Session 2B.5 A Comparison of Subtropical Storms in the South Atlantic Basin with Australian East-Coast Cyclones

Monday, 28 April 2008: 11:15 AM
Palms E (Wyndham Orlando Resort)
Aviva J. Braun, The Pennsylvania State University, University Park, PA

Presentation PDF (369.5 kB)

Tropical storms have long been thought to occur in every ocean basin in the world, excluding the South Atlantic; however, in March 2004, Hurricane Catarina changed this assumption. Hurricane Catarina developed due to the evolution of a subtropical storm into a hurricane. In fact, this study will demonstrate that many subtropical storms have formed within the South Atlantic basin within the last 40 years. These storms are important to document due to their destructive nature caused by gale-force winds and intense rainfall.

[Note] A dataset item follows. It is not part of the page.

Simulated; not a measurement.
{"formula": "RuAl", "space_group": "Pm-3m", "property": "relaxed structure and ground state", "method": {"name": "PBEsol", "program": "dft", "in_general": "The crystal is relaxed with density functional theory in a plane-wave PAW code, using PBEsol, a GGA functional, with spin. DFT starts from a learned potential's guess (PET-MAD or PET-OMat) where that lies near the starting structure, and from the starting structure too where the guess goes far. A few collinear magnetic orders are tried wherever a moment survives, and the relaxation keeps the starting symmetry unless such an order lowers it. All this is at 0 K, for perfectly ordered crystals, without zero-point energy, spin–orbit coupling, a Hubbard U or long-range dispersion forces."}, "values": {"volume_Å3_per_atom": 13.18, "density_g_per_cm3": 8.07, "formation_energy_eV_per_atom": -0.627, "band_gap_eV": 0.0, "magnetic_order": "none"}, "structure": {"cell": {"a": 2.976}, "sites": [["Ru", "1a", 0, 0, 0], ["Al", "1b", 0.5, 0.5, 0.5]], "relaxed_in": "PBEsol", "starting_structure": "a measured one from the Crystallography Open Database", "before_relaxation": {"space_group": "Pm-3m", "cell": {"a": 2.992}, "sites": [["Ru", "1a", 0, 0, 0], ["Al", "1b", 0.5, 0.5, 0.5]]}}, "measured": ["Measured at an unlisted temperature: a = 2.992 Å (Acta Metallurgica 41, 863, 1993; COD 1527371). The relaxed volume is 1.6% smaller."], "notes_on_the_results": {"notes": ["Relaxed RuAl: space group Pm-3m, 2 atoms in the primitive cell, 13.18 Å³ per atom, 8.07 g/cm³", "Neighbours: Ru has 8 Al at 2.58 Å and 6 Ru at 2.98 Å. Al has 8 Ru at 2.58 Å and 6 Al at 2.98 Å.", "Formation energy: −0.627 eV per atom, from hcp Ru (space group P6_3/mmc) and fcc Al (space group Fm-3m).", "Magnetism: no moments. No lower state came from starting with parallel or opposed spins.", "Band gap (PBEsol): none, so it is a metal. The density of states at the Fermi level, averaged over about 0.1 eV, is 0.79 per eV per atom."]}, "run_times": {"this_calculation": ["PBEsol single point, 7 runs: from 1 s (2 atoms, 2,048 k-points, light settings) to 6 s (4 atoms, 1,024 k-points, spin-polarised, light settings) on 4 vCPUs, summing to 19 s.", "PBEsol relaxation, 2 runs (2 atoms, 4 steps): 4 s (3,456 k-points) and 11 s (8,788 k-points) on 4 vCPUs.", "PBEsol single point with band energies (2 atoms, 13×13×13 k-mesh, bands at 288 k-points): 2 s on 4 vCPUs (AMD EPYC).", "Together these used 2.4 vCPU-minutes."]}}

A climatology of subtropical storms within the South Atlantic Basin will be presented. South Atlantic subtropical cyclones behave and appear as their North Atlantic counterparts, some fraction of which have been shown to continue their development to become hurricanes. The subtropical storms documented within the South Atlantic reveal remarkable similarities to Australian east-coast cyclones, developing under similar meteorological conditions. The correlation between these two basins has spectacular implications for how subtropical storms fit into the climatology of the South Atlantic basin.